Abstract
The Big Data Era creates a lot of exciting opportunities for new developments in economics and econometrics. At the same time, however, the analysis of large datasets poses difficultmethodological problems that should be addressed appropriately and are the subject of the present chapter.
Introduction
‘Big Data’ has become a buzzword both in academic and in business and policy circles. It is used to cover a variety of data-driven phenomena that have very different implications for empirical methods. This chapter discusses some of these methodological challenges.
In the simplest case, ‘Big Data’ means a large dataset that otherwise has a standard structure. For example, Chapter 13 describes how researchers are gaining increasing access to administrative datasets or business records covering entire populations rather than population samples. The size of these datasets allows for better controls and more precise estimates and is a bonus for researchers. This may raise challenges for data storage and handling, but does not raise any distinct methodological issues.

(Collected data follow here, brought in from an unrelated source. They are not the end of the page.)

First-principles data

Q: What does r²SCAN+U give for SrMn(PO<sub>4</sub>)<sub>2</sub> (space group No. 12)?
A: The quadrupole coupling size (Mn) is 25.5 MHz, the highest NQR line (Mn) is 7.63 MHz, the field gradient Vzz (P) is -2.73 ×10²¹ V/m² and the field gradient's asymmetry (P) is 0.09.

Q: What does r²SCAN+rVV10 give for CaC<sub>2</sub>O<sub>4</sub>·H<sub>2</sub>O (space group No. 14)?
A: The hole mass (along b) is 2.7 m_e, the hole mass (at 18° from a) is 9.6 m_e and the hole mass (at 18° from the normal to the ab plane) is 30 m_e.

Q: What does r2SCAN give for KLiAgPS4 (space group I-4)?
A: The electron mass (in the ab plane) is 0.94 m_e and the electron mass (along c) is 0.59 m_e.

Q: What does r²SCAN+rVV10 give for SrIn<sub>8</sub>Bi<sub>6</sub> (space group No. 148)?
A: The states at the Fermi level per eV per atom of its element (Sr 4d) is 0.21, the states at the Fermi level per eV per atom of its element (In 5s) is 0.21, the states at the Fermi level per eV per atom of its element (In 5p) is 0.29, the states at the Fermi level per eV per atom of its element (Bi 6s) is 0.058 and the states at the Fermi level per eV per atom of its element (Bi 6p) is 0.29.

Task: estimate the r2SCAN result for HZO (HfZrO<sub>4</sub>) (space group No. 14).
Answer: elastic constant (C11) 329 GPa, elastic constant (C12) 179 GPa, elastic constant (C13) 158 GPa, elastic constant (C22) 273 GPa, elastic constant (C23) 164 GPa and elastic constant (C33) 408 GPa

Task: estimate the r2SCAN result for Sr<sub>2</sub>Ni<sub>3</sub>GaGe<sub>4</sub> (space group No. 115).
Answer: interband ε2 (3 eV) 9.1 and interband ε2 (5 eV) 7.7

Task: estimate the r²SCAN+rVV10 result for Hg<sub>2</sub>As<sub>3</sub>Br (space group No. 15).
Answer: nearest neighbours (As–As) 2.43 Å, nearest neighbours (Hg–As) 2.54 Å and nearest neighbours (Hg–Br) 3.15 Å

Task: estimate the r2SCAN result for La<sub>2</sub>Ir<sub>4</sub>Ge<sub>3</sub>Sb (space group No. 115).
Answer: interband ε2 (0.5 eV) 28, interband ε2 (0.75 eV) 40, interband ε2 (1 eV) 32, interband ε2 (1.25 eV) 33, interband ε2 (1.5 eV) 24 and interband ε2 (2 eV) 15

Task: estimate the HSE06 result for SrCa3V4O12 (space group Pm).
Answer: sizes of the largest moments within atomic spheres (V) 0.76 μB

Task: estimate the HSE06 result for Tl<sub>4</sub>La<sub>3</sub>YS<sub>8</sub> (space group No. 166).
Answer: theoretical band gap with spin-orbit coupling 2.34 eV

Q: What does r2SCAN give for CaVO(AsO4) (space group P21)?
A: The energy above hull is 111 meV/atom, the cohesive energy is 5.34 eV/atom and the density is 4.15 g/cm³.

Q: What does r²SCAN+rVV10 give for C<sub>8</sub>H<sub>14</sub>CuN<sub>4</sub>O<sub>8</sub> (space group No. 14)?
A: The theoretical band gap is 1.71 eV.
According to PBEsol, Ag4AuCuSn2 [Amm2] (on the lattice of Ni4AuCuSn2) has a N(E) within ~0.2 eV of EF of 0.227 states/eV per atom.
According to optB88-vdW, ScB3N4 [Imm2, no. 44] has a N(E) within ~0.2 eV of EF of 0.176 states/eV per atom.
According to PBE, YAlS3 [Pm-3m] (at 2.5 GPa) has a N(E) within ~0.2 eV of EF of 0.108 states/eV per atom.
At the rev-vdW-DF2 level, Al2PI [P-6m2] shows a N(E) within ~0.2 eV of EF of 0.370 states/eV per atom.
According to PBEsol, Li3SbTe4 [Pm-3m, no. 221] (remark: doubtful) has a N(E) within ~0.2 eV of EF of 0.582 states/eV per atom.
At the r²SCAN level, the Pt-Cu-Al compound PtCuAl2 [P-3m1, no. 164] shows a N(E) within ~0.2 eV of EF of 0.383 states/eV per atom and a mean Fermi speed of 8.995 10⁵ m/s.
At the PBEsol level, the scandium bismuth iron oxide ScBiFe2O6 [R3, no. 146] (+4.5% (0001) biaxial strain) (remark: doubtful: the run may have ended in a false, metastable or unconverged electronic or spin state) shows a N(E) within ~0.2 eV of EF of 0.527 states/eV per atom, a degree of spin polarisation around EF of -31.31 %, a largest local magnetic moment (spin contribution) of 3.764 μB, a strain energy Es of 50.22 meV per atom and a mean biaxial stress (tension positive) of 7.814 GPa.
At the PBEsol level, Re [P63/mmc, no. 194] (uniaxial strain ∥ [0001]: +3%) shows a N(E) within ~0.2 eV of EF of 0.680 states/eV per atom, a mean Fermi speed of 5.806 10⁵ m/s, a strain energy Es of 23.22 meV per atom and a uniaxial tensile stress (negative in compression) of 17.16 GPa.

compound & space group & system & functional & remark & result \\
\hline
monoclinic KPb$_{5}$AlO$_{12}$ & C2/m & - & DFT-r2SCAN & - & formation energy per atom -1.3 eV atom⁻¹ \\
MgHg3Te4 & P-43m & - & r2SCAN+rVV10 & - & formation energy per atom -0.4 eV atom⁻¹ \\
orthorhombic Sc$_{2}$GaAlTe$_{6}$ & Pmn2$_{1}$ & - & DFT-r2SCAN & - & average volume per atom 33 Å^3/atom \\
cubic LiPdIn$_{2}$ & Fm$\bar{3}$m & temperature: 1200 & PET-MAD & - & difference between the highest and lowest coefficients of linear thermal expansion along the lattice axes over 300–1200 K, from molecular dynamics with a universal machine-learning interatomic potential 0.0 10⁻⁶/K \\
alpha-Na2S2 & P-62m & - & r2SCAN+rVV10 & - & net magnetization 0.0 μ_B/atom \\
trigonal Hf$_{5}$TiC$_{6}$(01$\bar{1}$4) & P$\bar{3}$m1 & - & DFT-r2SCAN & - & r2SCAN molecular adsorption energy of NH$_{3}$ -0.95 eV \\
tetragonal Y$_{8}$Bi$_{7}$Te$_{9}$ & P$\bar{4}$m2 & - & r2SCAN+rVV10 & - & compression modulus 64 GPa \\
tetragonal TiWO$_{4}$ & I4$_{1}$md & - & DFT-r2SCAN & - & average volume per atom 11 Å^3/atom \\
triclinic Sr$_{2}$CoMnSi$_{2}$O$_{10}$ & P$\bar{1}$ & - & DFT-r2SCAN & - & volumetric mass density 4.54 g/cm^3; signed distance to the hull of all other phases (positive above) 53 meV/atom; cohesion energy 5.66 eV atom⁻¹ \\
orthorhombic FeCo$_{2}$Si$_{3}$ & P2$_{1}$2$_{1}$2$_{1}$ & - & DFT-r2SCAN & the magnetic order is undecided & largest site-resolved magnetic moment 0.93 μ_B; magnetisation μ$_{0M}$ 0.36 T; spin polarization ratio at the Fermi energy (absolute value) 97 %; lowest energy among non-FM spin configurations, referenced to FM 1 meV per magnetic atom \\
monoclinic Ag$_{6}$Mg$_{3}$P$_{4}$S$_{16}$ & Pc & - & r2SCAN+rVV10 & - & formation energy per atom -0.5 eV atom⁻¹ \\
triclinic MnAl$_{30}$HfO$_{48}$ & P1 & - & DFT-r2SCAN & - & compression modulus 248 GPa \\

First-principles data

BiAuO₃ (bismuth gold oxide) in Pnma, interstitial H atom
functional: the study of a defect in HSE06 (with r2SCAN+rVV10's lattice and size correction)
distance of the deepest charge transition level from the closer band edge, calculated with HSE06: 0.40 eV
interstitial H donor level below the CBM (HSE06): 0.40 eV
H⁺ interstitial formation energy at the valence band edge with respect to gas-phase H₂ (HSE06 hybrid functional): -1.44 eV

Zn2Ti3O8 in P4332, interstitial Al
functional: the study of a defect in HSE06 (with r2SCAN's lattice and size correction)
distance of the deepest charge transition level from the closer band edge, calculated with HSE06: 0.61 eV

rock-salt magnesium monosulfide in Fm3̄m, substitutional Cl impurity at the S site
functional: a hydrogen-like model (on r2SCAN+rVV10's band mass)
remark: a hydrogen-like estimate
distance of the deepest charge transition level from the closer band edge, calculated with HSE06: 0.02 eV
HSE06 donor transition level of the dopant below the conduction-band minimum: 0.02 eV

LiSrN (lithium strontium nitride) in P4₂/mmc, interstitial H atom
functional: a hydrogen-like model (on r2SCAN+rVV10's band mass)
remark: a hydrogen-like estimate
distance of the deepest charge transition level from the closer band edge, calculated with HSE06: 0.03 eV
interstitial H donor level below the CBM (HSE06): 0.03 eV

zinc-blende indium monoarsenide in F4̄3m, substitutional S impurity at the As site
functional: a hydrogen-like model (on r2SCAN+rVV10's band mass)
remark: a hydrogen-like estimate
distance of the deepest charge transition level from the closer band edge, calculated with HSE06: 0.00 eV
HSE06 depth of the S donor level below the CBM: 0.00 eV

monocalcium gallate (CaGa₂O₄) in Pna2₁, substitutional Ti impurity at the Ca site
functional: the study of a defect in HSE06 (with r2SCAN's lattice and size correction)
distance of the deepest charge transition level from the closer band edge, calculated with HSE06: 2.37 eV

Bi₃VO₇ (bismuth vanadium oxide) in P1̄, interstitial C atom
functional: the study of a defect in HSE06 (with r2SCAN's lattice and size correction)
distance of the deepest charge transition level from the closer band edge, calculated with HSE06: 1.33 eV

ordered Mg₀.₁₂₅Zn₀.₈₇₅Se in F4̄3m, substitutional In impurity at the Zn site
functional: a hydrogen-like model (on r2SCAN's band mass)
remark: a hydrogen-like estimate
distance of the deepest charge transition level from the closer band edge, calculated with HSE06: 0.02 eV
HSE06 depth of the In donor level below the CBM: 0.02 eV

| crystal | system | method | remark | electric quadrupole coupling constant C_Q of the ²H nucleus [MHz] | electric field gradient asymmetry parameter |
|---|---|---|---|---|---|
| low-density a-InGaZnO4 model with ρ = 5.24 g·cm⁻³ | H atom (of a hydroxyl; nearest O at 0.967 and 2.37 Å; its O has Zn at 1.98 Å (which has 4 O), In at 2.15 Å (5 O), In at 2.31 Å (4 O)) at interstitial H (charge -1; as a hydroxyl; nearest metals Zn at 2.5 Å, In at 2.7 Å, In at 2.7 Å, Zn at 3.1 Å and In at 3.3 Å) | DFT (r2SCAN) | such values missed their lab check, which had only other elements; a learned potential made the glass; it may ionize in a larger cell; metals trap two of the electrons, and in HSE06 such forms are almost never as stable as charge +1; includes a lasting rearrangement of the glass | 0.296 | 0.00 |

However, ‘Big Data’ often means much more than just large versions of standard datasets. First, large numbers of units of observation often come with large numbers of variables, that is, large numbers of possible covariates. To illustrate with the same example, the possibility to link different administrative datasets increases the number of variables attached to each statistical unit. Likewise, business records typically contain all consumer interactions with the business. This can create a tension in the estimation between the objective of ‘letting the data speak’ and obtaining accurate (in a way to be specified later) coefficient estimates. Second, Big Data sets often have a very different structure from those we are used to in economics. This includes web search queries, real-time geolocational data or social media, to name a few. This type of data raises questions about how to structure and possibly re-aggregate them.
The chapter starts with a description of the ‘curse of dimensionality’, which arises from the fact that both the number of units of observation and the number of variables associated with each unit are large. This feature is present in many of the Big Data applications of interest to economists. One extreme example of this problem occurs when there are more parameters to estimate than observations.